Task: Give the number of lines in this listing that hold "shows". No other words belong in the reply.

Data extracts:
Simulation summary

According to PBE0@PBE, Mg2CaSb2 (P-3m1) ((10-10) biaxial strain, ε = +1.2%) has a theoretical band gap of 1.92 eV.
According to rev-vdW-DF2, AlB3N4 (Pm) has a theoretical band gap of 2.75 eV.
At the PBE0 level, Al3Ga2In2P7 (I-4m2) shows a theoretical band gap of 2.91 eV.
At the DFT-PBEsol level, PtSnSe4 (P3m1) (with the lattice vectors of SnPtS4) shows a theoretical band gap of 0.00 eV.
According to HSE06@PBE, In2Al3NP4 (Cm) (+2% biaxial strain in the (010) plane) has a theoretical band gap of 1.03 eV.
At the vdW-DF2 level, Hf8O13 (R-3) shows a theoretical band gap of 0.58 eV.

The answer: 3